§ **TO DO**
List every percentage given in the article below on new capital norms for banks, and state what each one applies to.

§ **DOCUMENT SEGMENT**
.....

New norms to unlock upto Rs 35,000 cr for PSBs and Rs 5,000 cr for pvt banks


BS Reporter  |  Mumbai 

Outside RBI Headquarters in Mumbai.? Photo: Kamlesh Pednekar
Outside RBI Headquarters in Mumbai.? Photo: Kamlesh Pednekar

At a time when public sector banks (PSBs) have been struggling with a low capital base, the Reserve Bank of India (RBI) has allowed banks to beef up its capital adequacy by including certain items such as property value, foreign exchange for calculation of its Tier-I capital.

The new norms revealed by the regulator suggest that banks can now include the value of the property while calculating its Tier-I or core capital base. But not the entire value of the property would be included; instead only 45 per cent of the property value would be counted.

However, this comes with caveats. For instance, the regulator has stated that the property value would be counted only if the bank is able to sell the property readily at its own will and there is no legal impediment in selling the property. Apart from this it also mandates that the valuation should be obtained from two independent valuers, at least once in every three years.

Analysts with a credit rating agency said considering revalued assets (real estate) as part of common equity may only serve the purpose of regulatory capital requirement. That hardly improves the credit profile of banks. The asset has to be ready (available) to absorb loss in times of need.

Foreign exchange, another item that was not included while calculating the capital base, can also be included. “Foreign currency translation reserves arising due to translation of financial statements of a bank’s foreign operations to the reporting currency may be considered as CET1 (common equity tier-1) capital. These will be reckoned at a discount of 25 per cent,” said the regulator.

Apart from these two, gains arising out of setting off the losses at a later date can also be counted as Tier-1 capital, up to 10 per cent. This will be a breather for the lenders, especially PSBs, which have been grappling with the issue of mounting bad loans and depleting capital base.

According to RBI sources, this move would help in unlocking Rs 30,000-35,000 crore of capital for PSBs and up to Rs 5,000 crore for private banks.

The government estimates that state-run lenders would require Rs 1.8 lakh crore over the next four years. Banks would have the onus to raise the balance Rs 1.1 lakh crore from the market. This is because the finance ministry has promised to pump into PSBs Rs 25,000 crore each in FY16 and FY17 and Rs 10,000 crore each in FY18 and FY19. RBI’s move on Tuesday will serve in meeting the capital requirements.

.....

§ **DATA SEGMENT**

11.64], [1.49, 6.16, 11.79], [1.49, 0.61, 11.89], [1.49, 2.76, 12.06], [4.46, 3.19, 12.09], [4.46, 4.85, 12.1], [0.19, 7.77, 12.55], [2.78, 7.77, 12.55], [4.46, 10.73, 12.73], [1.49, 8.71, 12.9], [5.75, 0.5, 13.07], [3.16, 0.5, 13.07], [1.49, 3.42, 13.53], [1.49, 5.08, 13.54], [4.46, 5.51, 13.57], [4.46, 7.65, 13.74], [4.46, 2.1, 13.81], [4.46, 9.67, 14.0], [1.49, 9.42, 14.36], [0.19, 3.09, 14.48], [2.78, 3.09, 14.48], [2.97, 10.72, 14.96], [2.97, 5.14, 14.96], [0.0, 5.14, 14.96], [0.0, 10.72, 14.96], [5.75, 7.19, 15.44], [3.16, 7.19, 15.44], [4.46, 0.86, 15.56], [1.49, 0.61, 15.92], [1.49, 8.18, 16.11], [1.49, 2.62, 16.18], [1.49, 4.77, 16.35], [4.46, 5.2, 16.39], [4.46, 6.86, 16.39], [0.19, 9.78, 16.85], [2.78, 9.78, 16.85], [4.46, 1.57, 17.02], [1.49, 10.72, 17.2], [5.75, 2.51, 17.37], [3.16, 2.51, 17.37], [1.49, 5.43, 17.82], [1.49, 7.09, 17.83], [4.46, 7.52, 17.86], [4.46, 9.66, 18.03], [4.46, 4.11, 18.1], [4.46, 0.51, 18.29], [1.49, 0.26, 18.65], [0.19, 5.1, 18.77], [2.78, 5.1, 18.77], [2.97, 1.56, 19.25], [2.97, 7.15, 19.25], [0.0, 7.15, 19.25], [0.0, 1.56, 19.25], [5.75, 9.2, 19.73], [3.16, 9.2, 19.73], [4.46, 2.87, 19.86], [1.49, 2.62, 20.21], [1.49, 10.19, 20.4], [1.49, 4.63, 20.48], [1.49, 6.78, 20.64], [4.46, 7.21, 20.68], [4.46, 8.87, 20.68], [0.19, 0.62, 21.14], [2.78, 0.62, 21.14], [4.46, 3.58, 21.31], [1.49, 1.56, 21.49], [5.75, 4.52, 21.66], [3.16, 4.52, 21.66], [1.49, 7.44, 22.12], [1.49, 9.1, 22.12], [4.46, 9.51, 22.15], [4.45, 0.49, 22.35], [4.46, 6.13, 22.41], [4.44, 2.53, 22.58], [1.49, 2.29, 22.92], [0.2, 7.08, 23.06], [2.79, 7.08, 23.04], [2.97, 3.58, 23.59], [3.04, 9.12, 23.58], [0.03, 9.19, 23.54], [5.91, 3.58, 23.57], [5.69, 0.07, 23.92], [3.17, 11.15, 24.05], [4.43, 4.9, 24.23], [1.46, 4.56, 24.71], [1.46, 0.93, 24.53], [1.51, 6.65, 24.8], [1.52, 8.72, 24.87], [4.6, 9.24, 24.98], [4.5, 10.9, 25.01], [0.07, 2.51, 25.31], [2.76, 2.49, 25.39], [4.4, 5.65, 25.69], [1.41, 3.29, 25.78], [5.78, 6.5, 26.05], [3.19, 6.66, 25.95], [1.59, 9.5, 26.28], [1.21, 11.05, 26.13], [4.53, 0.46, 26.48], [4.33, 2.47, 26.66], [4.47, 8.19, 26.78], [4.48, 4.56, 26.94], [1.28, 3.54, 27.36], [0.45, 8.94, 27.39], [3.01, 9.46, 26.98], [0.06, 11.0, 27.63], [0.39, 5.25, 27.51], [3.4, 10.39, 50.61], [1.75, 2.01, 50.61], [3.67, 2.78, 50.87], [1.48, 11.15, 50.87], [0.59, 10.53, 49.02], [4.56, 2.15, 49.02], [0.64, 2.8, 48.98], [4.51, 0.01, 48.98], [3.58, 10.52, 47.15], [1.58, 2.14, 47.15], [3.61, 2.79, 47.18], [1.54, 11.17, 47.18], [0.62, 10.53, 45.35], [4.53, 2.15, 45.35], [0.63, 2.8, 45.35], [4.52, 0.0, 45.35], [3.59, 10.53, 43.53], [1.56, 2.15, 43.53], [3.6, 2.8, 43.53], [1.55, 0.0, 43.53], [0.62, 10.53, 41.71], [4.53, 2.15, 41.71], [0.63, 2.8, 41.71], [4.52, 0.0, 41.71], [3.59, 10.53, 39.89], [1.56, 2.15, 39.89], [3.6, 2.8, 39.89], [1.55, 0.0, 39.89], [0.62, 10.53, 38.07], [4.53, 2.15, 38.07], [0.63, 2.8, 38.07], [4.52, 0.0, 38.07], [3.59, 10.53, 36.25], [1.56, 2.15, 36.25], [3.6, 2.8, 36.25], [1.55, 0.0, 36.25], [0.62, 10.53, 34.43], [4.53, 2.15, 34.43], [0.63, 2.8, 34.43], [4.52, 0.0, 34.43], [3.57, 10.54, 32.6], [1.59, 2.17, 32.62], [3.64, 2.77, 32.57], [1.54, 0.03, 32.63], [0.51, 10.55, 30.89], [4.59, 2.16, 30.72], [0.68, 2.85, 30.79], [4.42, 0.0, 30.7], [3.28, 10.32, 29.03], [1.77, 2.17, 29.1], [3.77, 2.72, 28.83], [1.38, 0.12, 29.1], [3.4, 4.8, 50.61], [1.75, 7.59, 50.61], [3.67, 8.36, 50.87], [1.48, 5.57, 50.87], [0.59, 4.94, 49.02], [4.56, 7.74, 49.02], [0.64, 8.38, 48.98], [4.51, 5.59, 48.98], [3.58, 4.94, 47.15], [1.58, 7.73, 47.15], [3.61, 8.37, 47.18], [1.54, 5.58, 47.18], [0.62, 4.94, 45.35], [4.53, 7.74, 45.35], [0.63, 8.38, 45.35], [4.52, 5.59, 45.35], [3.59, 4.94, 43.53], [1.56, 7.74, 43.53], [3.6, 8.38, 43.53], [1.55, 5.59, 43.53], [0.62, 4.94, 41.71], [4.53, 7.74, 41.71], [0.63, 8.38, 41.71], [4.52, 5.59, 41.71], [3.59, 4.94, 39.89], [1.56, 7.74, 39.89], [3.6, 8.38, 39.89], [1.55, 5.59, 39.89], [0.62, 4.94, 38.07], [4.53, 7.74, 38.07], [0.63, 8.38, 38.07], [4.52, 5.59, 38.07], [3.59, 4.94, 36.25], [1.56, 7.74, 36.25], [3.6, 8.38, 36.25], [1.55, 5.59, 36.25], [0.62, 4.94, 34.43], [4.53, 7.74, 34.43], [0.63, 8.38, 34.43], [4.52, 5.59, 34.43], [3.6, 4.92, 32.61], [1.6, 7.74, 32.64], [3.62, 8.4, 32.62], [1.57, 5.6, 32.63], [0.61, 4.98, 30.84], [4.57, 7.68, 30.84], [0.64, 8.42, 30.84], [4.5, 5.52, 30.74], [3.43, 4.84, 28.97], [1.65, 7.82, 29.06], [3.74, 8.23, 29.01], [1.51, 5.74, 29.05]], "relaxed_positions_A": [[3.25, 6.97, 6.73], [2.53, 1.66, 6.75], [0.02, 3.23, 6.88], [3.18, 3.46, 6.81], [4.55, 8.26, 6.93], [1.62, 7.9, 7.33], [1.47, 4.22, 7.72], [1.49, 9.77, 7.93], [1.43, 0.59, 7.85], [4.22, 1.32, 7.7], [4.57, 2.93, 7.62], [0.21, 5.77, 8.31], [2.75, 5.82, 8.22], [4.5, 8.8, 8.42], [1.42, 6.79, 8.54], [5.77, 9.73, 8.87], [3.22, 9.75, 8.82], [1.44, 1.35, 9.28], [1.53, 3.0, 9.25], [4.5, 3.53, 9.19], [4.48, 5.64, 9.43], [4.41, 0.2, 9.42], [4.45, 7.68, 9.65], [1.48, 7.47, 10.02], [0.12, 1.09, 10.21], [2.73, 1.02, 10.24], [2.99, 8.73, 10.67], [3.01, 3.1, 10.63], [5.94, 3.15, 10.64], [5.92, 8.72, 10.7], [5.76, 5.19, 11.16], [3.17, 5.18, 11.14], [4.45, 10.01, 11.29], [1.48, 9.77, 11.64], [1.49, 6.16, 11.79], [1.49, 0.61, 11.89], [1.49, 2.76, 12.06], [4.46, 3.19, 12.09], [4.46, 4.85, 12.1], [0.19, 7.77, 12.55], [2.78, 7.77, 12.55], [4.46, 10.73, 12.73], [1.49, 8.71, 12.9], [5.75, 0.5, 13.07], [3.16, 0.5, 13.07], [1.49, 3.42, 13.53], [1.49, 5.08, 13.54], [4.46, 5.51, 13.57], [4.46, 7.65, 13.74], [4.46, 2.1, 13.81], [4.46, 9.67, 14.0], [1.49, 9.42, 14.36], [0.19, 3.09, 14.48], [2.78, 3.09, 14.48], [2.97, 10.72, 14.96], [2.97, 5.14, 14.96], [0.0, 5.14, 14.96], [0.0, 10.72, 14.96], [5.75, 7.19, 15.44], [3.16, 7.19, 15.44], [4.46, 0.86, 15.56], [1.49, 0.61, 15.92], [1.49, 8.18, 16.11], [1.49, 2.62, 16.18], [1.49, 4.77, 16.35], [4.46, 5.2, 16.39], [4.46, 6.86, 16.39], [0.19, 9.78, 16.85], [2.78, 9.78, 16.85], [4.46, 1.57, 17.02], [1.49, 10.72, 17.2], [5.75, 2.51, 17.37], [3.16, 2.51, 17.37], [1.49, 5.43, 17.82], [1.49, 7.09, 17.83], [4.46, 7.52, 17.86], [4.46, 9.66, 18.03], [4.46, 4.11, 18.1], [4.46, 0.51, 18.29], [1.49, 0.26, 18.65], [0.19, 5.1, 18.77], [2.78, 5.1, 18.77], [2.97, 1.56, 19.25], [2.97, 7.15, 19.25], [0.0, 7.15, 19.25], [0.0, 1.56, 19.25], [5.75, 9.2, 19.73], [3.16, 9.2, 19.73], [4.46, 2.87, 19.86], [1.49, 2.62, 20.21], [1.49, 10.19, 20.4], [1.49, 4.63, 20.48], [1.49, 6.78, 20.64], [4.46, 7.21, 20.68], [4.46, 8.87, 20.68], [0.19, 0.62, 21.14], [2.78, 0.62, 21.14], [4.46, 3.58, 21.31], [1.49, 1.56, 21.49], [5.75, 4.52, 21.66], [3.16, 4.52, 21.66], [1.49, 7.44, 22.12], [1.49, 9.1, 22.12], [4.46, 9.51, 22.15], [4.45, 0.5, 22.34], [4.46, 6.13, 22.4], [4.44, 2.53, 22.59], [1.49, 2.29, 22.93], [0.2, 7.08, 23.07], [2.78, 7.08, 23.05], [2.97, 3.58, 23.58], [3.03, 9.12, 23.57], [0.03, 9.19, 23.53], [5.9, 3.58, 23.57], [5.69, 0.07, 23.94], [3.16, 11.15, 24.07], [4.42, 4.9, 24.25], [1.45, 4.57, 24.73], [1.45, 0.93, 24.54], [1.5, 6.65, 24.78], [1.52, 8.73, 24.88], [4.6, 9.23, 24.99], [4.49, 10.89, 25.02], [0.07, 2.51, 25.33], [2.76, 2.49, 25.4], [4.38, 5.65, 25.7], [1.41, 3.29, 25.79], [5.76, 6.52, 26.05], [3.15, 6.64, 25.98], [1.59, 9.51, 26.29], [1.22, 11.06, 26.15], [4.53, 0.44, 26.51], [4.34, 2.47, 26.66], [4.48, 8.18, 26.76], [4.49, 4.57, 26.96], [1.28, 3.54, 27.38], [0.46, 8.93, 27.41], [3.01, 9.45, 26.99], [0.07, 11.0, 27.65], [0.41, 5.27, 27.49], [3.41, 10.38, 50.63], [1.76, 2.01, 50.63], [3.68, 2.77, 50.88], [1.49, 11.15, 50.88], [0.6, 10.53, 49.04], [4.57, 2.15, 49.04], [0.65, 2.8, 49.0], [4.52, 0.01, 49.0], [3.59, 10.52, 47.16], [1.58, 2.14, 47.17], [3.62, 2.79, 47.2], [1.55, 11.17, 47.2], [0.63, 10.53, 45.37], [4.54, 2.15, 45.37], [0.64, 2.8, 45.37], [4.53, 0.0, 45.37], [3.6, 10.53, 43.55], [1.57, 2.15, 43.55], [3.61, 2.8, 43.55], [1.56, 0.0, 43.55], [0.63, 10.53, 41.73], [4.54, 2.15, 41.73], [0.64, 2.8, 41.73], [4.53, 0.0, 41.73], [3.6, 10.53, 39.91], [1.57, 2.15, 39.91], [3.61, 2.8, 39.91], [1.56, 0.0, 39.91], [0.63, 10.53, 38.08], [4.54, 2.15, 38.08], [0.64, 2.8, 38.08], [4.53, 0.0, 38.08], [3.6, 10.53, 36.26], [1.57, 2.15, 36.26], [3.61, 2.8, 36.26], [1.56, 0.0, 36.26], [0.63, 10.53, 34.44], [4.54, 2.15, 34.44], [0.64, 2.8, 34.44], [4.53, 0.0, 34.44], [3.58, 10.55, 32.6], [1.6, 2.17, 32.63], [3.66, 2.77, 32.59], [1.54, 0.03, 32.65], [0.52, 10.55, 30.9], [4.6, 2.16, 30.72], [0.69, 2.86, 30.81], [4.42, 0.0, 30.69], [3.29, 10.36, 28.99], [1.77, 2.18, 29.1], [3.79, 2.72, 28.84], [1.39, 0.13, 29.12], [3.41, 4.8, 50.63], [1.76, 7.59, 50.63], [3.68, 8.36, 50.88], [1.49, 5.57, 50.88], [0.6, 4.94, 49.04], [4.57, 7.73, 49.04], [0.65, 8.38, 49.0], [4.52, 5.59, 49.0], [3.59, 4.93, 47.16], [1.58, 7.73, 47.17], [3.62, 8.37, 47.2], [1.55, 5.58, 47.2], [0.63, 4.94, 45.37], [4.54, 7.74, 45.37], [0.64, 8.38, 45.37], [4.53, 5.59, 45.37], [3.6, 4.94, 43.55], [1.57, 7.74, 43.55], [3.61, 8.38, 43.55], [1.56, 5.59, 43.55], [0.63, 4.94, 41.73], [4.54, 7.74, 41.73], [0.64, 8.38, 41.73], [4.53, 5.59, 41.73], [3.6, 4.94, 39.91], [1.57, 7.74, 39.91], [3.61, 8.38, 39.91], [1.56, 5.59, 39.91], [0.63, 4.94, 38.08], [4.54, 7.74, 38.08], [0.64, 8.38, 38.08], [4.53, 5.59, 38.08], [3.6, 4.94, 36.26], [1.57, 7.74, 36.26], [3.61, 8.38, 36.26], [1.56, 5.59,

.....

§ **RESPONSE BELOW**
- 45 per cent: the share of the property value that would be counted in calculating a bank's Tier-I or core capital base
- 25 per cent: the discount at which foreign currency translation reserves will be reckoned as CET1 (common equity tier-1) capital
- 10 per cent: the limit up to which gains arising out of setting off the losses at a later date can be counted as Tier-1 capital